But ultimately, after some time of sorting the ballots for counting — the recount is only happening for the political wards of the city where candidates seeking a new tally garnered enough signatures — Tavares dismissed everyone.
The water main break had knocked out the plumbing, meaning no toilets in City Hall were working, she told the crowd, gavel in hand. They’d try again Sunday, as long as the issue is fixed.
It’s unclear exactly how long the count will take, though a painstaking recount of the full city during the 2019 general election lasted three days, and less than a third of the city is being recounted here.
After Tavares’s announcement, Alfonso, who’s pushing for a recount in the District 7 race, rallied his supporters.
“We are invested in this process, and we will be back tomorrow,” he told the Globe a few minutes later.
In that race to succeed federally convicted Tania Fernandes Anderson on the Boston City Council, Afonso requested a recount after he trailed the second-place finisher by just 20 votes in the preliminary election earlier this month.

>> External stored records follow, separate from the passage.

Relaxed structures: C6H2Ga2Cl2O4

A uniaxial stress strained C6H2Ga2Cl2O4 along [100]. Positive strain is tensile. The atoms and the rest of the lattice relaxed, so that the only stress is the imposed one.

C6H2Ga2Cl2O4 (P-1), relaxed in HSE06+D3 (VASP):
{"group": "P-1", "cell": {"a": 4.819, "b": 6.12, "c": 7.644, "alpha": 72.43, "beta": 84.53, "gamma": 89.39}, "sites": [["C", "2i", 0.1172, 0.7141, 0.8938], ["C", "2i", 0.1368, 0.2987, 0.9952], ["C", "2i", 0.2508, 0.5116, 0.8839], ["Cl", "2i", 0.1231, 0.7991, 0.3926], ["Ga", "2i", 0.3384, 0.7742, 0.144], ["H", "2i", 0.1858, 0.8748, 0.793], ["O", "2i", 0.2968, 0.1181, 0.9914], ["O", "2i", 0.4915, 0.5133, 0.786]]}

C6H2Ga2Cl2O4 (P-1), -0.8% uniaxial strain along [100], relaxed in HSE06+D3 (VASP):
{"group": "P-1", "cell": {"a": 4.718, "b": 6.126, "c": 7.725, "alpha": 107.95, "beta": 95.36, "gamma": 90.17}, "sites": [["C", "2i", 0.1206, 0.714, 0.1098], ["C", "2i", 0.1337, 0.2981, 0.0046], ["C", "2i", 0.2523, 0.5115, 0.1182], ["Cl", "2i", 0.1221, 0.8016, 0.6066], ["Ga", "2i", 0.3356, 0.7746, 0.853], ["H", "2i", 0.1936, 0.875, 0.2101], ["O", "2i", 0.2934, 0.1172, 0.0079], ["O", "2i", 0.4957, 0.5126, 0.2174]]}

C6H2Ga2Cl2O4 (P-1), -0.8% uniaxial strain along [100], relaxed in rVV10 (our DFT code):
{"group": "P-1", "cell": {"a": 4.815, "b": 6.274, "c": 7.397, "alpha": 109.73, "beta": 98.54, "gamma": 90.06}, "sites": [["C", "2i", 0.1288, 0.7193, 0.1067], ["C", "2i", 0.1403, 0.3051, 0.0119], ["C", "2i", 0.2635, 0.5245, 0.1271], ["Cl", "2i", 0.0909, 0.794, 0.5865], ["Ga", "2i", 0.3233, 0.7521, 0.8434], ["H", "2i", 0.2031, 0.8854, 0.2117], ["O", "2i", 0.2969, 0.1284, 0.0184], ["O", "2i", 0.4855, 0.4603, 0.7646]]}

C6H2Ga2Cl2O4 (P-1), -0.8% uniaxial strain along [100], relaxed in r2SCAN+D3(BJ) (our DFT code):
{"group": "P-1", "cell": {"a": 4.69, "b": 6.139, "c": 7.511, "alpha": 108.26, "beta": 95.67, "gamma": 90.7}, "sites": [["C", "2i", 0.1255, 0.7164, 0.1111], ["C", "2i", 0.1353, 0.299, 0.0057], ["C", "2i", 0.2571, 0.5146, 0.1225], ["Cl", "2i", 0.1157, 0.799, 0.5987], ["Ga", "2i", 0.3288, 0.7694, 0.853], ["H", "2i", 0.1988, 0.8787, 0.2148], ["O", "2i", 0.2935, 0.1191, 0.0096], ["O", "2i", 0.497, 0.481, 0.7756]]}

C6H2Ga2Cl2O4 (P-1), +0.8% uniaxial strain along [100], relaxed in HSE06+D3 (VASP):
{"group": "P-1", "cell": {"a": 4.795, "b": 6.122, "c": 7.653, "alpha": 72.32, "beta": 84.46, "gamma": 89.59}, "sites": [["C", "2i", 0.1184, 0.7142, 0.8931], ["C", "2i", 0.1362, 0.2987, 0.9951], ["C", "2i", 0.2517, 0.5119, 0.8832], ["Cl", "2i", 0.1219, 0.7997, 0.3931], ["Ga", "2i", 0.3371, 0.7738, 0.1446], ["H", "2i", 0.1884, 0.8751, 0.7924], ["O", "2i", 0.2961, 0.1182, 0.9914], ["O", "2i", 0.4933, 0.5137, 0.7849]]}

C6H2Ga2Cl2O4 (P-1), +0.8% uniaxial strain along [100], relaxed in rVV10 (our DFT code):
{"group": "P-1", "cell": {"a": 4.893, "b": 6.279, "c": 7.338, "alpha": 70.23, "beta": 80.84, "gamma": 89.37}, "sites": [["C", "2i", 0.127, 0.7196, 0.8966], ["C", "2i", 0.1427, 0.3058, 0.9874], ["C", "2i", 0.2635, 0.5251, 0.8742], ["Cl", "2i", 0.0898, 0.7922, 0.4142], ["Ga", "2i", 0.3241, 0.7512, 0.1545], ["H", "2i", 0.1986, 0.8857, 0.7905], ["O", "2i", 0.2999, 0.1297, 0.9803], ["O", "2i", 0.4866, 0.4588, 0.2333]]}

C6H2Ga2Cl2O4 (P-1), +0.8% uniaxial strain along [100], relaxed in r2SCAN+D3(BJ) (our DFT code):
{"group": "P-1", "cell": {"a": 4.766, "b": 6.139, "c": 7.451, "alpha": 108.07, "beta": 95.82, "gamma": 90.05}, "sites": [["C", "2i", 0.123, 0.7165, 0.1082], ["C", "2i", 0.1378, 0.2995, 0.0059], ["C", "2i", 0.2561, 0.5148, 0.1211], ["Cl", "2i", 0.1165, 0.7972, 0.5991], ["Ga", "2i", 0.3308, 0.7692, 0.8555], ["H", "2i", 0.1928, 0.8785, 0.2125], ["O", "2i", 0.2962, 0.1199, 0.0101], ["O", "2i", 0.5, 0.4803, 0.7781]]}

C6H2Ga2Cl2O4 (P-1), +1.6% uniaxial strain along [100], relaxed in HSE06+D3 (VASP):
{"group": "P-1", "cell": {"a": 4.833, "b": 6.12, "c": 7.623, "alpha": 72.41, "beta": 84.35, "gamma": 89.28}, "sites": [["C", "2i", 0.1173, 0.7144, 0.8944], ["C", "2i", 0.1373, 0.2988, 0.995], ["C", "2i", 0.2513, 0.512, 0.8839], ["Cl", "2i", 0.1219, 0.7985, 0.393], ["Ga", "2i", 0.3378, 0.7736, 0.1436], ["H", "2i", 0.1859, 0.8752, 0.7935], ["O", "2i", 0.2974, 0.1185, 0.9912], ["O", "2i", 0.4921, 0.5141, 0.7861]]}

C6H2Ga2Cl2O4 (P-1), +1.6% uniaxial strain along [100], relaxed in rVV10 (our DFT code):
{"group": "P-1", "cell": {"a": 4.932, "b": 6.278, "c": 7.315, "alpha": 70.21, "beta": 80.57, "gamma": 89.01}, "sites": [["C", "2i", 0.126, 0.7197, 0.8979], ["C", "2i", 0.1436, 0.3059, 0.9872], ["C", "2i", 0.2632, 0.5251, 0.875], ["Cl", "2i", 0.0896, 0.7913, 0.4146], ["Ga", "2i", 0.3246, 0.7515, 0.1534], ["H", "2i", 0.1963, 0.8858, 0.7913], ["O", "2i", 0.3011, 0.1299, 0.98], ["O", "2i", 0.4875, 0.4585, 0.2319]]}

C6H2Ga2Cl2O4 (P-1), +1.6% uniaxial strain along [100], relaxed in r2SCAN+D3(BJ) (our DFT code):
{"group": "P-1", "cell": {"a": 4.804, "b": 6.138, "c": 7.423, "alpha": 72.03, "beta": 84.1, "gamma": 89.73}, "sites": [["C", "2i", 0.1217, 0.7166, 0.8932], ["C", "2i", 0.1389, 0.2997, 0.9941], ["C", "2i", 0.2555, 0.5147, 0.8797], ["Cl", "2i", 0.117, 0.7962, 0.4007], ["Ga", "2i", 0.3318, 0.7692, 0.1433], ["H", "2i", 0.1897, 0.8783, 0.7885], ["O", "2i", 0.2975, 0.1203, 0.9898], ["O", "2i", 0.4985, 0.5198, 0.7794]]}

C6H2Ga2Cl2O4 (P-1), +1.6% uniaxial strain along [100], other dimensions held, relaxed in HSE06+D3 (VASP):
{"group": "P-1", "cell": {"a": 4.839, "b": 6.127, "c": 7.677, "alpha": 71.95, "beta": 83.8, "gamma": 89.84}, "sites": [["C", "2i", 0.1197, 0.7161, 0.8951], ["C", "2i", 0.1374, 0.2994, 0.9947], ["C", "2i", 0.2534, 0.5148, 0.8841], ["Cl", "2i", 0.124, 0.7971, 0.3916], ["Ga", "2i", 0.3376, 0.7689, 0.1434], ["H", "2i", 0.1907, 0.8783, 0.7946], ["O", "2i", 0.2971, 0.1202, 0.991], ["O", "2i", 0.4959, 0.5196, 0.7866]]}

C6H2Ga2Cl2O4 (P-1), +1.6% uniaxial strain along [100], other dimensions held, relaxed in rVV10 (our DFT code):
{"group": "P-1", "cell": {"a": 4.94, "b": 6.282, "c": 7.361, "alpha": 70.16, "beta": 80.88, "gamma": 89.68}, "sites": [["C", "2i", 0.1257, 0.7208, 0.8997], ["C", "2i", 0.1435, 0.3073, 0.9859], ["C", "2i", 0.2623, 0.5281, 0.875], ["Cl", "2i", 0.1008, 0.7927, 0.412], ["Ga", "2i", 0.3277, 0.7451, 0.1546], ["H", "2i", 0.1962, 0.8882, 0.7951], ["O", "2i", 0.3005, 0.1329, 0.9787], ["O", "2i", 0.4887, 0.4528, 0.2312]]}

C6H2Ga2Cl2O4 (P-1), +1.6% uniaxial strain along [100], other dimensions held, relaxed in r2SCAN+D3(BJ) (our DFT code):
{"group": "P-1", "cell": {"a": 4.811, "b": 6.14, "c": 7.476, "alpha": 108.18, "beta": 95.87, "gamma": 90.3}, "sites": [["C", "2i", 0.1223, 0.7177, 0.1059], ["C", "2i", 0.1388, 0.3, 0.006], ["C", "2i", 0.2556, 0.5167, 0.1198], ["Cl", "2i", 0.1242, 0.796, 0.6013], ["Ga", "2i", 0.3336, 0.7654, 0.8569], ["H", "2i", 0.1914, 0.8804, 0.2099], ["O", "2i", 0.297, 0.1216, 0.0101], ["O", "2i", 0.4988, 0.5238, 0.2194]]}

Afonso works for the state’s Executive Office of Housing and Livable Communities. Former track and field star and current coach Said Ahmed earned 1,155 votes in the District 7 race last week, while attorney and senior pastor the Rev. Miniard Culpepper claimed 1,102 votes, according to the city’s unofficial tally. The two were set to advance to November’s general election, a result Afonso, who got 1,082 votes in the preliminary, is now contesting, given the tight margin between him and Culpepper.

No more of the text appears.